▶ _YOUR INSTRUCTIONS_
According to the text on UKRI's energy research funding, at which universities is the Energy Demand Research Centre based?

START EXTRACT

An investment of £53 million in six research centres is expected to drive change in the energy system and help to meet the UK’s net zero target by 2050.  According to UKRI, the energy research centres: “will boost knowledge, create innovative green technologies and reduce demand for energy to achieve greener, cleaner domestic, industrial and transport energy systems.”

UK Research and Innovation (UKRI) has awarded:

  • £15 million for a new Energy Demand Research Centre that will provide solutions for energy demand reduction, understand the impact on consumers, and enable equitable policy decision-making.
  • £17.5 million investment in three Supergen research hubs that will boost innovation in energy distribution, both nationally and internationally, and propel discoveries in renewable energy into impactful new technologies.
  • £20 million in two hubs that deliver options to integrate clean and sustainable hydrogen into the domestic, industrial and transport energy systems.

Professor Dame Ottoline Leyser, Chief Executive of UKRI, said:“The government has set a target of reaching net zero emissions by 2050, requiring rapid decarbonisation of our energy systems. UKRI is leveraging its ability to work across disciplines to support this ambition through a major portfolio of investments that will catalyse innovation and new green energy systems.

“The funding announced today will support researchers and innovators to develop game changing ideas to improve domestic, industrial and transport energy systems.”

Energy Demand Research Centre

Energy demand reduction will improve energy security, reduce household energy bills and address climate change. Reducing energy use could help meet half of the required emissions reductions we need to become a Net Zero society by 2050. However, fundamental changes will be needed in order to to enable a significant reduction in energy demand and increase in the use of low-carbon technologies.

The EDRC will gather evidence on the impact of energy demand reduction, building a solid knowledge base including varied perspectives of how a low-demand future may play out in reality and how demand could become more flexible. They will determine the place-based solutions, skills and policies that are likely to be necessary,  while also considering how energy demand can be embedded in governance.

A new national Energy Demand Research Centre will build an evidence base for understanding consumer behaviour, assessing the impact of socio-technical energy demand reduction measures, and research mechanisms to improve energy efficiency.

The centre, based at the universities of Sussex and Newcastle, will investigate how domestic, industrial and transport energy demand reduction can be delivered on a local and national level across the UK.

The centre has been awarded £15 million from EPSRC and the Economic and Social Research Council (ESRC).

Hydrogen Hubs

Hydrogen and hydrogen-based, low-carbon liquid fuels, such as ammonia, are considered  essential for the UK to reach net zero emissions by 2050. This is due to hydrogen’s role as a versatile energy vector, which is considered suitable for use in many hard-to-decarbonise sectors where other energy options, such as electricity, are not suitable. These two hubs will drive forward the national effort in hydrogen research that is needed to facilitate this critical area of technology to meet industry and government needs.

END EXTRACT
START INFORMATION SHOWN

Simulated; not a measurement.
{"material": "amorphous Sc₀.₇B₀.₃O₁.₅ on 4H-SiC", "family": "amorphous insulators on GaN and silicon carbide", "design": {"channel": "4H-SiC", "host": "Sc", "guest": "B", "share": 0.3, "nitrogen": 0}, "what": "one cell of amorphous Sc₀.₇B₀.₃O₁.₅", "formula": "Sc32B14O69", "method": "Quenched from the melt with the learned potential PET-MAD, which also gave the vibrations, and relaxed with its cell in r²SCAN (our DFT code). The gap with vibrations is from one snapshot, so its difference from the gap at rest is noisy. A gap is at Γ. It passes over one filled level for every 20 anions, and up to as many empty ones that are spread over fewer than ten atoms. The optical permittivity is from r²SCAN in VASP.", "check_against_measurements": {"summary": "Barriers for holes were compared with 18 photoemission values from three groups, mostly of simple oxides on GaN. A change of insulator within one group's values was 0.63 eV off, against 1.03 eV for predicting no change, but among the metal oxides alone it was hardly better than predicting no change. Barriers for electrons failed the same check (1.6 eV off, no better than no change), and oxynitrides, the interface's own dipole and the other properties are unchecked.", "properties": {"barrier for holes": {"bar": "missed, with an error in a change of 0.63 eV, where 0.5 was allowed and predicting no change gives 1.03", "least_change_taken_as_resolved": "0.65 eV"}}, "failed": {"barrier for electrons": "an error in a change of 1.63 eV, against a bar of 0.50 and 1.60 for predicting no change"}}, "known_limit": "Against 12 measured cases on GaN and SiC, ten of this method's conduction edges were within about 0.8 eV, as often high as low. MgO's was about 3 eV too low, and that of an oxide of Al and Ti 1.5 eV too high. So a change in the barrier for electrons between insulators was no better than predicting none.", "caveats": ["By our own rule, a cell is partly crystallised if its cations' strongest Bragg peak is over half a perfect crystal's. Glassy ones have 0.15 to 0.4 of it, and some lie between.", "The hybrid's gaps of these glasses can miss those of real films by about 2 eV either way. Silica's is 9.9 eV against a measured 8.9 (Afanas'ev and Stesmans, 2000), and MgO's barriers on GaN are 2.3 eV for holes and 0.1 for electrons, against a measured 1.2 and 2.8 (Supardan and colleagues, 2019)."], "quench_ps": 14.7, "partly_crystallised": false, "density_g_cm3": 3.089, "optical_permittivity_zz": 3.486, "gap_ev": {"r2scan": 4.519, "hse06": 5.774, "dielectric_dependent_pbe0": 6.915, "dielectric_dependent_pbe0_with_vibrations": 6.806}, "cations": {"B": {"anions_around": 3.0, "median_bond_angstrom": 1.373}, "Sc": {"anions_around": 5.875, "median_bond_angstrom": 2.118}}, "largest_force_left_ev_angstrom": 0.032, "structure_from_learned_potential": {"lattice_angstrom": [[11.391, 0.0, 0.0], [0.0, 11.391, 0.0], [0.0, 0.0, 11.391]], "sites_fractional": [["B", 0.1412, 0.0695, 0.2333], ["O", 0.5645, 0.4169, 0.9804], ["O", 0.6671, 0.8943, 0.0219], ["O", 0.2397, 0.5407, 0.5759], ["O", 0.9945, 0.5987, 0.2709], ["O", 0.0327, 0.7058, 0.5016], ["B", 0.3401, 0.2629, 0.5788], ["B", 0.9628, 0.3661, 0.469], ["O", 0.9885, 0.5384, 0.9198], ["Sc", 0.3953, 0.799, 0.5258], ["O", 0.6911, 0.0545, 0.5914], ["O", 0.0573, 0.8313, 0.7162], ["Sc", 0.7023, 0.9743, 0.7436], ["Sc", 0.3203, 0.7096, 0.8804], ["Sc", 0.6855, 0.7806, 0.5657], ["O", 0.2409, 0.0323, 0.2871], ["O", 0.8282, 0.0727, 0.1646], ["Sc", 0.0984, 0.4411, 0.2476], ["O", 0.7598, 0.4667, 0.01], ["O", 0.3289, 0.5274, 0.8552], ["Sc", 0.8245, 0.9722, 0.024], ["B", 0.8535, 0.167, 0.8362], ["O", 0.6063, 0.1525, 0.0792], ["O", 0.1021, 0.339, 0.8128], ["B", 0.6467, 0.5033, 0.9789], ["Sc", 0.1654, 0.7166, 0.6299], ["O", 0.4027, 0.6433, 0.0618], ["O", 0.3453, 0.3185, 0.4756], ["O", 0.3206, 0.7521, 0.7092], ["O", 0.5565, 0.0148, 0.3262], ["O", 0.757, 0.3004, 0.1862], ["O", 0.7783, 0.0763, 0.873], ["O", 0.0511, 0.8793, 0.3387], ["O", 0.4134, 0.1677, 0.6007], ["Sc", 0.5699, 0.7443, 0.06], ["Sc", 0.2243, 0.4548, 0.7339], ["O", 0.9027, 0.7964, 0.9491], ["O", 0.8097, 0.127, 0.3691], ["O", 0.5673, 0.6958, 0.2258], ["Sc", 0.391, 0.6809, 0.2515], ["B", 0.4857, 0.9264, 0.2812], ["O", 0.197, 0.5163, 0.3675], ["Sc", 0.4056, 0.3542, 0.3247], ["O", 0.4596, 0.9525, 0.5706], ["O", 0.8096, 0.8531, 0.681], ["O", 0.3527, 0.0404, 0.0005], ["Sc", 0.3077, 0.0181, 0.6504], ["B", 0.2448, 0.57, 0.4616], ["O", 0.417, 0.8521, 0.3429], ["O", 0.0038, 0.0142, 0.956], ["B", 0.2829, 0.9863, 0.9198], ["Sc", 0.8833, 0.632, 0.4204], ["Sc", 0.8944, 0.9546, 0.3195], ["Sc", 0.119, 0.7211, 0.3296], ["O", 0.2354, 0.7613, 0.2009], ["Sc", 0.389, 0.4776, 0.0104], ["O", 0.2456, 0.0252, 0.8147], ["O", 0.2807, 0.6847, 0.4338], ["Sc", 0.9238, 0.2284, 0.2197], ["Sc", 0.8217, 0.6105, 0.8956], ["B", 0.275, 0.3435, 0.1446], ["O", 0.238, 0.8774, 0.9599], ["Sc", 0.1342, 0.0065, 0.4442], ["O", 0.2113, 0.4149, 0.0694], ["O", 0.9822, 0.2756, 0.5467], ["O", 0.0985, 0.5841, 0.7467], ["O", 0.0267, 0.1976, 0.058], ["O", 0.0469, 0.1096, 0.293], ["O", 0.2296, 0.3083, 0.2492], ["O", 0.7509, 0.6262, 0.5417], ["O", 0.761, 0.5523, 0.3154], ["O", 0.8519, 0.2662, 0.9071], ["O", 0.5942, 0.8178, 0.7305], ["O", 0.2638, 0.2984, 0.666], ["O", 0.9696, 0.3936, 0.1319], ["O", 0.7252, 0.2884, 0.5418], ["Sc", 0.0674, 0.8574, 0.8834], ["O", 0.636, 0.6184, 0.95], ["Sc", 0.846, 0.5131, 0.1752], ["Sc", 0.6011, 0.5885, 0.3775], ["Sc", 0.9446, 0.8516, 0.5754], ["O", 0.8339, 0.6621, 0.0843], ["O", 0.4693, 0.9158, 0.1577], ["Sc", 0.6765, 0.1484, 0.2514], ["Sc", 0.5298, 0.0141, 0.0097], ["O", 0.9149, 0.1561, 0.7336], ["O", 0.395, 0.3386, 0.1327], ["O", 0.6047, 0.4398, 0.4869], ["O", 0.9598, 0.0103, 0.5063], ["O", 0.8202, 0.8202, 0.4332], ["O", 0.4441, 0.5209, 0.3142], ["O", 0.5383, 0.9885, 0.8282], ["O", 0.1342, 0.6909, 0.9184], ["B", 0.6353, 0.3261, 0.4696], ["Sc", 0.5419, 0.0851, 0.5038], ["O", 0.229, 0.8897, 0.5393], ["O", 0.5425, 0.7125, 0.4892], ["Sc", 0.0874, 0.2205, 0.6804], ["O", 0.4708, 0.8094, 0.9072], ["B", 0.8836, 0.7677, 0.0695], ["O", 0.1753, 0.108, 0.5812], ["Sc", 0.7027, 0.2886, 0.0216], ["B", 0.5289, 0.8659, 0.8175], ["Sc", 0.7609, 0.466, 0.6066], ["B", 0.053, 0.0846, 0.0376], ["O", 0.5774, 0.2514, 0.3891], ["O", 0.7766, 0.515, 0.7655], ["O", 0.9162, 0.469, 0.5091], ["O", 0.1352, 0.0343, 0.1153], ["B", 0.0737, 0.603, 0.8627], ["Sc", 0.0119, 0.3554, 0.9593], ["O", 0.8952, 0.854, 0.1501], ["Sc", 0.8433, 0.1453, 0.5411], ["Sc", 0.2838, 0.9175, 0.1438], ["O", 0.9819, 0.348, 0.3511]]}, "structure_after_r2scan": {"lattice_angstrom": [[11.468, 0.083, 0.074], [0.083, 11.781, 0.124], [0.074, 0.124, 10.72]], "sites_fractional": [["B", 0.138, 0.0974, 0.2146], ["O", 0.5743, 0.4251, 0.9473], ["O", 0.681, 0.8942, 0.977], ["O", 0.217, 0.5313, 0.5729], ["O", 0.0038, 0.6055, 0.2493], ["O", 0.0291, 0.7028, 0.4992], ["B", 0.3492, 0.2668, 0.6134], ["B", 0.9718, 0.3641, 0.4673], ["O", 0.974, 0.5787, 0.9434], ["Sc", 0.3931, 0.7998, 0.5296], ["O", 0.7052, 0.0251, 0.6034], ["O", 0.0604, 0.8314, 0.7134], ["Sc", 0.7106, 0.9397, 0.7696], ["Sc", 0.3228, 0.7024, 0.8967], ["Sc", 0.6796, 0.7584, 0.5648], ["O", 0.2308, 0.039, 0.2666], ["O", 0.7701, 0.0133, 0.2164], ["Sc", 0.1157, 0.4418, 0.2271], ["O", 0.7634, 0.4668, 0.0031], ["O", 0.3206, 0.5266, 0.8593], ["Sc", 0.8176, 0.9964, 0.041], ["B", 0.8386, 0.1653, 0.8267], ["O", 0.6164, 0.1411, 0.0687], ["O", 0.0662, 0.3572, 0.8045], ["B", 0.6607, 0.5053, 0.9486], ["Sc", 0.1668, 0.7134, 0.6292], ["O", 0.4201, 0.6329, 0.0567], ["O", 0.3937, 0.351, 0.5415], ["O", 0.3182, 0.7488, 0.7135], ["O", 0.5538, 0.0131, 0.3508], ["O", 0.7448, 0.2882, 0.1833], ["O", 0.7728, 0.074, 0.8663], ["O", 0.0512, 0.8755, 0.3199], ["O", 0.3988, 0.1589, 0.6152], ["Sc", 0.5992, 0.7385, 0.0421], ["Sc", 0.2081, 0.4536, 0.7422], ["O", 0.9151, 0.8012, 0.9262], ["O", 0.8155, 0.1727, 0.3734], ["O", 0.5789, 0.6962, 0.2176], ["Sc", 0.4054, 0.6771, 0.2505], ["B", 0.4959, 0.9314, 0.2892], ["O", 0.201, 0.5394, 0.3454], ["Sc", 0.4398, 0.3654, 0.3679], ["O", 0.4435, 0.949, 0.579], ["O", 0.807, 0.7923, 0.7059], ["O", 0.3592, 0.0408, 0.9977], ["Sc", 0.2881, 0.0156, 0.6449], ["B", 0.2378, 0.5735, 0.4574], ["O", 0.4136, 0.8585, 0.3368], ["O", 0.9986, 0.006, 0.9605], ["B", 0.2777, 0.988, 0.9302], ["Sc", 0.8893, 0.62, 0.414], ["Sc", 0.8813, 0.9186, 0.3192], ["Sc", 0.1247, 0.7221, 0.3156], ["O", 0.2548, 0.7608, 0.1983], ["Sc", 0.4063, 0.4727, 0.0091], ["O", 0.2242, 0.0175, 0.8217], ["O", 0.2758, 0.6863, 0.4497], ["Sc", 0.9136, 0.2491, 0.2332], ["Sc", 0.8214, 0.6588, 0.8491], ["B", 0.3178, 0.3503, 0.1785], ["O", 0.2409, 0.8843, 0.9832], ["Sc", 0.1185, 0.0037, 0.431], ["O", 0.2502, 0.4135, 0.0937], ["O", 0.9757, 0.2736, 0.5482], ["O", 0.0967, 0.595, 0.7642], ["O", 0.9234, 0.1503, 0.0758], ["O", 0.048, 0.1263, 0.2908], ["O", 0.2709, 0.3234, 0.2915], ["O", 0.7398, 0.6027, 0.5358], ["O", 0.7779, 0.5585, 0.2897], ["O", 0.815, 0.2697, 0.8785], ["O", 0.5844, 0.8074, 0.7222], ["O", 0.2527, 0.2895, 0.6891], ["O", 0.9733, 0.3973, 0.1085], ["O", 0.7161, 0.2766, 0.5826], ["Sc", 0.082, 0.8695, 0.8883], ["O", 0.6471, 0.6147, 0.9053], ["Sc", 0.8734, 0.5446, 0.1385], ["Sc", 0.6182, 0.5833, 0.3708], ["Sc", 0.9392, 0.8346, 0.5827], ["O", 0.795, 0.6911, 0.053], ["O", 0.4957, 0.9257, 0.1584], ["Sc", 0.6701, 0.144, 0.2632], ["Sc", 0.5344, 0.0132, 0.9977], ["O", 0.9209, 0.1482, 0.7359], ["O", 0.436, 0.3435, 0.1568], ["O", 0.6271, 0.4187, 0.4594], ["O", 0.9408, 0.9897, 0.4971], ["O", 0.8159, 0.7951, 0.4363], ["O", 0.4549, 0.528, 0.3276], ["O", 0.5339, 0.9805, 0.808], ["O", 0.1405, 0.7019, 0.939], ["B", 0.6425, 0.3062, 0.4863], ["Sc", 0.5432, 0.0735, 0.5367], ["O", 0.2236, 0.8918, 0.5291], ["O", 0.5403, 0.7108, 0.4778], ["Sc", 0.083, 0.2195, 0.687], ["O", 0.4685, 0.8117, 0.9118], ["B", 0.8708, 0.7812, 0.0442], ["O", 0.1562, 0.1053, 0.5746], ["Sc", 0.6846, 0.2914, 0.0176], ["B", 0.5183, 0.8628, 0.8083], ["Sc", 0.7713, 0.4484, 0.6096], ["B", 0.0203, 0.0923, 0.0377], ["O", 0.5782, 0.2288, 0.4192], ["O", 0.8304, 0.5042, 0.7673], ["O", 0.9185, 0.463, 0.5054], ["O", 0.1307, 0.1075, 0.0854], ["B", 0.0717, 0.6243, 0.8844], ["Sc", 0.9308, 0.4072, 0.9022], ["O", 0.8914, 0.8512, 0.1379], ["Sc", 0.8443, 0.1359, 0.548], ["Sc", 0.308, 0.9181, 0.1613], ["O", 0.0087, 0.3568, 0.3468]]}, "run_times": ["r²SCAN and HSE06 on the channel's crystal in our DFT code (8 atoms): 8 s on 16 vCPUs (Intel Xeon).", "melt, quench and vibrations of the glass with PET-MAD, 6 runs (115 atoms): 2,569 to 2,787 s each on 4 vCPUs (AMD EPYC).", "r²SCAN relaxation of the glass in our DFT code, 6 runs (115 atoms): 345 to 690 s each on 16 vCPUs (Intel Xeon).", "levels of the glass in our DFT code, once with HSE06 and twice with dielectric-dependent PBE0, 6 runs (115 atoms): 360 to 663 s each on 16 vCPUs (Intel Xeon).", "melt and quench of the insulator on the channel with PET-MAD, 10 runs (280 atoms): 1,149 to 1,436 s each on 16 vCPUs (AMD EPYC).", "r²SCAN relaxation of the stack in our DFT code, 10 runs (376 atoms): 237 to 563 s each on 16 vCPUs (Intel Xeon)."]}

END INFORMATION SHOWN

▶ _RESPONSE AREA_
The universities of Sussex and Newcastle.